From the facts of the case it appears that the deceased had tried to  commit theft in the house of the appellants during the course of which he  was apprehended by the appellants.  The appellants contacted the headman  of the village and a Panchayat was called which imposed a fine of Rs. 100/-.   

What happened thereafter is mentioned in the FIR in which it is stated  as under: "\005.Thereafter, we asked my father, who stated that on  the previous night Parme Hansda and Churka Hansda had  assaulted him with lathi and danda and had shout thief-thief. On  hearing this, a number of persons came there and thinking that I  was the thief attacked me with lathi and danda and injured me.  Thereafter, they entrusted me to the Pradhan Jetha Hembram  who kept me for the night and till 1:00 O’clock on the next day  at his house tied with a rope with a view to realize the fine. On  Tuesday at 1:00 O’clock, we were bringing him after paying the  fine, when he died in Dadhi village.
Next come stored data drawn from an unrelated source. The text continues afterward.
Computed values

SiH3N(C(CH3)(NCH(CH3)2))(CH(CH3)2) on the Co/Si-terminated CoSi2(110) surface by rev-vdW-DF2 (remark: this method missed its lab check; some starts fell apart, so it may be short-lived) → surface binding energy of the adsorbate, Eb (negative if bound) -0.70 eV, formation energy referenced to gas-phase CH4, NH3, SiH4 and H2 5.77 eV
amorphous multicomponent oxide with In, Ga and Zn cations in a mole ratio of 4:2:3, In atom (with a share of the trapped electrons; neighbours O at 2.09, 2.19, 2.26 and 2.32 Å; nearest metal Ga at 2.65 Å; 1.73 Å from the defect) at an O vacancy (charge 0; the missing O was bonded to 1 In and 2 Ga; nearest metals Ga at 1.5 Å, In at 1.7 Å, Ga at 2.9 Å, In at 3.0 Å and Zn at 3.2 Å) by r2SCAN (remark: not checked against measurements; a learned potential made the glass; with the core hole its sign may differ) → In 1s BE shift (initial state only) vs. mean In BE of the defect-free film 0.11 eV, In 1s binding energy shift without final-state effects, relative to the same atom in the absence of the defect 0.04 eV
Computed values

When CCoO3 (R-3c) is measured, the formation enthalpy is -172.7 kcal/mol (298 K). At the MS2 level, calcite-type CCoO3 shows an energy of formation of -1.28 eV/atom.
When Ba3Ho2P4S16 (Pbcn) is measured, a = 19.088, b = 10.248, c = 12.565 Å (293 K, diffraction, on the paper's own axes). At the BEEF-vdW level, Ba3Ho2P4S16 in Pbcn shows a lattice constant a of 19.490 Å, a lattice constant b of 10.450 Å and a lattice constant c of 12.809 Å.
Measurements on BiIS (Pnma) find a volume of 29.62 Å³/atom (diffraction). At the revPBE level, demicheleite-(I) (BiIS) (remark: it relaxed far from the starting structure) shows a volume of 52.6 Å³/atom.
According to BLYP, GeLi2O3 in Cmc2_1 has a bulk modulus of 64 GPa.
At the rVV10 level, CsH2O4P in P2_1/m shows a bulk modulus of 27 GPa.
When PtSb2 (Pa-3) is measured, the volume is 22.28 Å³/atom (diffraction). According to r2SCAN0, geversite (PtSb2) has a volume of 22.3 Å³/atom.
Measurements on GaN (P63mc) find a bulk modulus of 188 GPa (hexagonal). At the vdW-DF3-opt2 level, gallium nitride (GaN) shows a bulk modulus of 179 GPa.
At the optB88-vdW level, LiSrAlF6 in P-31c shows an energy of formation of -3.82 eV/atom.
Simulation summary

crystal	space group	method	volume [A^3/atom]
VCrB3	Cmcm	PBE	8.0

{"compound": "Zr2PbBaO6", "space_group": "I4mm", "system": "uniaxial strain ∥ [100]: +0.5%", "method": "PBEsol", "average volume per atom [Å^3/atom]": 14.6}
{"compound": "Pd3Al", "space_group": "Pm-3m", "method": "SevenNet-l3i5 (machine-learned potential)", "average volume per atom [Å^3/atom]": 15.0}
{"compound": "ordered Sc0.75Al0.125In0.125N", "space_group": "P2/m", "system": "uniaxial strain ∥ [010]: -0.5%", "method": "PET-OMAD-S (machine-learned potential)", "average volume per atom [Å^3/atom]": 11.0}
{"compound": "forsterite (Mg2SiO4)", "space_group": "Pnma", "system": "at 5 GPa", "method": "rigid-ion Morse (force field)", "average volume per atom [Å^3/atom]": 10.2, "experimental value": "Mg2SiO4 (Pnma) at ambient pressure: volume = 10.34 Å³/atom (diffraction)"}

Simulation summary

Task: estimate the r2SCAN ΔSCF on r2SCAN+rVV10 geometries result for a Cl atom (bonded to Si; one of 2 alike) of intact adsorbed SiCl4 on hydroxylated MgO(111), with 13.1 bridging OH per nm² (coverage 1.09 per nm²) (remark: not checked against measurements; a bond of the surface opens).
Answer: core-level Cl 2p3/2 binding-energy shift (relative to Cl bonded to Si in gaseous SiCl4) -4.44 eV, initial-state part of the Cl 2p3/2 shift (relative to Cl bonded to Si in gaseous SiCl4) -3.43 eV and final-state (screening) part of the Cl 2p3/2 shift (relative to Cl bonded to Si in gaseous SiCl4) -1.01 eV

Task: estimate the r2SCAN ΔSCF on r2SCAN+rVV10 geometries result for a Cl atom (bonded to Ru of the surface) of intact adsorbed SnCl4 on bare RuAl(110) (coverage 1.00 per nm²) (remark: not checked against measurements; partly dissociated, with a bond stretched by over 18%; at best metastable, as a reacted form is lower).
Answer: core-level Cl 2p3/2 binding-energy shift (relative to Cl bonded to Sn in gaseous SnCl4, after adding the adsorbate-free surface's work function) -4.02 eV, initial-state part of the Cl 2p3/2 shift (relative to Cl bonded to Sn in gaseous SnCl4, after adding the adsorbate-free surface's work function) -1.21 eV and final-state (screening) part of the Cl 2p3/2 shift (relative to Cl bonded to Sn in gaseous SnCl4, after adding the adsorbate-free surface's work function) -2.81 eV

Task: estimate the r2SCAN ΔSCF on r2SCAN+rVV10 geometries result for a Cl atom (bonded to Si of the surface) of reacted SiMeCl3 (split into CH3Cl2Si (on Ni and Si) and Cl (on Si)) on clean NiSi(010) (Pnma setting, b the shortest axis) (coverage 0.89 per nm²) (remark: not checked against measurements; the thin slab distorts; the surface is metastable, as it has a lower form; other products may be lower).
Answer: core-level Cl 2p3/2 binding-energy shift (relative to Cl bonded to Si in gaseous SiMeCl3, after adding the adsorbate-free surface's work function) -2.82 eV, initial-state part of the Cl 2p3/2 shift (relative to Cl bonded to Si in gaseous SiMeCl3, after adding the adsorbate-free surface's work function) -0.16 eV and final-state (screening) part of the Cl 2p3/2 shift (relative to Cl bonded to Si in gaseous SiMeCl3, after adding the adsorbate-free surface's work function) -2.66 eV

Q: What does PBEsol ΔSCF on r2SCAN+rVV10 geometries give for a Cl atom (bonded to 3 Pt of the surface) of the adsorbed product of the step HfCl4 → HfCl3* + Cl* on bare Pt(111) (coverage 0.94 per nm²) (remark: not checked against measurements; the program warned about the relaxation's electronic state; the product may have lower forms)?
A: The core-level Cl 2p3/2 binding-energy shift (relative to Cl bonded to Hf in gaseous HfCl4, after adding the adsorbate-free surface's work function) is -1.69 eV.

Q: What does r2SCAN ΔSCF on r2SCAN+rVV10 geometries give for a Cl atom (in ClMoO2; bonded to Mo) of the adsorbed product of the step MoO2Cl2 → MoO2Cl* + Cl* on p(2×2) asymmetric-dimer reconstruction of clean Ge(100) (coverage 0.78 per nm²) (remark: not checked against measurements; the product may have lower forms; less sure, as electrons probably drifted into a level that the hole pulls down)?
A: The core-level Cl 2p3/2 binding-energy shift (relative to Cl bonded to Mo in gaseous MoO2Cl2) is -3.07 eV and the final-state (screening) part of the Cl 2p3/2 shift (relative to Cl bonded to Mo in gaseous MoO2Cl2) is -2.25 eV.

Q: What does PBEsol ΔSCF on r2SCAN+rVV10 geometries give for a Cl atom (in Cl3Hf; bonded to Hf, and to Ga of the surface; one of 2 alike) of the adsorbed product of the step HfCl4 → HfCl3* + Cl* on clean (010) surface of β-Ga$_{2}$O$_{3}$ (coverage 0.73 per nm²) (remark: not checked against measurements; the surface is metastable, as it has a lower form; the product may have lower forms)?
A: The core-level Cl 2p3/2 binding-energy shift (relative to Cl bonded to Hf in gaseous HfCl4) is -0.86 eV.

Task: estimate the PBEsol ΔSCF on r2SCAN+rVV10 geometries result for a Cl atom (in Cl4Ta; bonded to Ta, and to Ru of the surface; one of 3 alike) of the adsorbed product of the step TaCl5 → TaCl4* + Cl* on pristine ruthenium (0001) substrate (coverage 0.99 per nm²) (remark: not checked against measurements; the product may have lower forms).
Answer: core-level Cl 2p3/2 binding-energy shift (relative to Cl bonded to Ta in gaseous TaCl5, the mean over its unlike such atoms, after adding the adsorbate-free surface's work function) -1.91 eV

Q: What does r2SCAN ΔSCF on r2SCAN+rVV10 geometries give for a Cl atom (bonded to Si; accepting 2 H bonds from O) of intact adsorbed SiH2Cl2 on amorphous InGaZnO$_{4}$ with a surface OH density of 6.9 nm⁻² (coverage 0.86 per nm²) (remark: not checked against measurements; one small patch, and a learned potential made the glass; the surface is metastable, as it has a lower form; at best metastable, as a reacted form is lower)?
A: The core-level Cl 2p3/2 binding-energy shift (relative to Cl bonded to Si in gaseous SiH2Cl2) is -2.98 eV, the initial-state part of the Cl 2p3/2 shift (relative to Cl bonded to Si in gaseous SiH2Cl2) is -1.53 eV and the final-state (screening) part of the Cl 2p3/2 shift (relative to Cl bonded to Si in gaseous SiH2Cl2) is -1.45 eV.

Q: What does RPBE ΔSCF on r2SCAN+rVV10 geometries give for a Cl atom (bonded to Si and Co of the surface) of reacted SiMeCl3 (split into CH3Cl2Si (on Co and Si) and Cl (on Co and Si)) on clean CoSi$_{2}$(111) surface with Si–Co–Si trilayer termination (coverage 0.91 per nm²) (remark: not checked against measurements; other products may be lower)?
A: The core-level Cl 2p3/2 binding-energy shift (relative to Cl bonded to Si in gaseous SiMeCl3, after adding the adsorbate-free surface's work function) is -2.25 eV.

Task: estimate the PBEsol ΔSCF on r2SCAN+rVV10 geometries result for a Cl atom (bonded to Ti; one of 2 alike) of intact adsorbed TiCl4 on pristine aluminum (111) substrate (coverage 0.91 per nm²) (remark: not checked against measurements).
Answer: core-level Cl 2p3/2 binding-energy shift (relative to Cl bonded to Ti in gaseous TiCl4, after adding the adsorbate-free surface's work function) -3.83 eV

Task: estimate the HSE06 ΔSCF on r2SCAN+rVV10 geometries result for a Cl atom (in C2H6ClSi; bonded to Si; accepting 2 H bonds from O) of the adsorbed product of the step O-H* + SiMe3Cl → O-SiMe2Cl* + CH4 on α-cristobalite SiO$_{2}$(101) surface with 4.9 single silanol groups per nm² (coverage 0.61 per nm²) (remark: not checked against measurements; the product may have lower forms).
Answer: core-level Cl 2p3/2 binding-energy shift (relative to Cl bonded to Si in gaseous SiMe3Cl) 0.58 eV

Q: What does PBEsol ΔSCF on r2SCAN+rVV10 geometries give for a Cl atom (bonded to Si of the surface; Cl-surface Si 2.08 Å) of reacted Cl2 (split into 2 × Cl (on Si)) on dimerized Si(100) (2×1) with a monolayer of Cl, one on each dimer atom (coverage 0.85 per nm²) (remark: not checked against measurements; other products may be lower)?
A: The core-level Cl 2p3/2 binding-energy shift (relative to Cl bonded to Cl in gaseous Cl2) is -3.55 eV.

Task: estimate the r2SCAN ΔSCF on r2SCAN+rVV10 geometries result for a Cl atom (bonded to 3 Ir of the surface) of reacted SiMe2Cl2 (split into C2H6ClSi (on Ir) and Cl (on Ir)) on bare Ir(111) (coverage 0.98 per nm²) (remark: not checked against measurements; other products may be lower).
Answer: core-level Cl 2p3/2 binding-energy shift (relative to Cl bonded to Si in gaseous SiMe2Cl2, after adding the adsorbate-free surface's work function) -1.48 eV, initial-state part of the Cl 2p3/2 shift (relative to Cl bonded to Si in gaseous SiMe2Cl2, after adding the adsorbate-free surface's work function) 2.20 eV and final-state (screening) part of the Cl 2p3/2 shift (relative to Cl bonded to Si in gaseous SiMe2Cl2, after adding the adsorbate-free surface's work function) -3.68 eV

Q: What does r2SCAN ΔSCF on r2SCAN+rVV10 geometries give for a Cl atom (bonded to Hf; accepting an H bond from O; one of 4 alike) of intact adsorbed HfCl4 on TiN(111) with a complete O monolayer at the would-be N positions and 1/3 ML of H bound to O (coverage 1.08 per nm²) (remark: not checked against measurements; an idealized termination)?
A: The core-level Cl 2p3/2 binding-energy shift (relative to Cl bonded to Hf in gaseous HfCl4, after adding the adsorbate-free surface's work function) is -3.95 eV, the initial-state part of the Cl 2p3/2 shift (relative to Cl bonded to Hf in gaseous HfCl4, after adding the adsorbate-free surface's work function) is -2.39 eV and the final-state (screening) part of the Cl 2p3/2 shift (relative to Cl bonded to Hf in gaseous HfCl4, after adding the adsorbate-free surface's work function) is -1.56 eV.

Task: estimate the r2SCAN ΔSCF on r2SCAN+rVV10 geometries result for a Cl atom (bonded to Mo; one of 2 alike) of intact adsorbed MoO2Cl2 on AlN(0001) slab with a mixed top termination of 75% Al–NH$_{2}$ and 25% Al–NH$_{3}$ (coverage 1.00 per nm²) (remark: not checked against measurements; the slab has an unscreened polarization field; less sure, as electrons probably drifted into a level that the hole pulls down).
Answer: core-level Cl 2p3/2 binding-energy shift (relative to Cl bonded to Mo in gaseous MoO2Cl2) -3.69 eV and final-state (screening) part of the Cl 2p3/2 shift (relative to Cl bonded to Mo in gaseous MoO2Cl2) -1.40 eV

Q: What does r2SCAN ΔSCF on r2SCAN+rVV10 geometries give for a Cl atom (bonded to H, and to Rh of the surface) of intact adsorbed HCl on pristine rhodium (111) substrate (coverage 1.01 per nm²) (remark: not checked against measurements; at best metastable, as a reacted form is lower)?
A: The core-level Cl 2p3/2 binding-energy shift (relative to Cl bonded to H in gaseous HCl, after adding the adsorbate-free surface's work function) is -1.87 eV, the initial-state part of the Cl 2p3/2 shift (relative to Cl bonded to H in gaseous HCl, after adding the adsorbate-free surface's work function) is 1.79 eV and the final-state (screening) part of the Cl 2p3/2 shift (relative to Cl bonded to H in gaseous HCl, after adding the adsorbate-free surface's work function) is -3.66 eV.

Computed values

Q: What does DFT (PBEsol) give for Ruddlesden-Popper Ca2HfO4 ((001) film at +2% biaxial strain, space group Pbca) (remark: not checked against measurements)?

This is my statement,  which has been recorded and signed."            

From a perusal of the portion of the FIR extracted above, it seems that  the deceased was attacked by other villagers with lathi and danda.  Thus the  possibility that the deceased was beaten up by other villagers and not by the  appellants cannot be ruled out.  Hence, in our opinion the appellants are  entitled to the benefit of doubt.

We have carefully perused the evidence also in this case. There are no  eye witnesses to the incident.  No doubt, some of the witnesses have deposed  before the trial court that it was the appellants who beat the deceased, in  view of the version given in the FIR (mentioned above) the evidence on this  point cannot be said to be totally reliable.   

The appellants have already undergone imprisonment for 5 years.

For the reasons given above, the appeal is allowed.  The conviction  and sentence of the appellants are set aside.  The appellants are directed to  be released forthwith if not wanted in connection with any other case.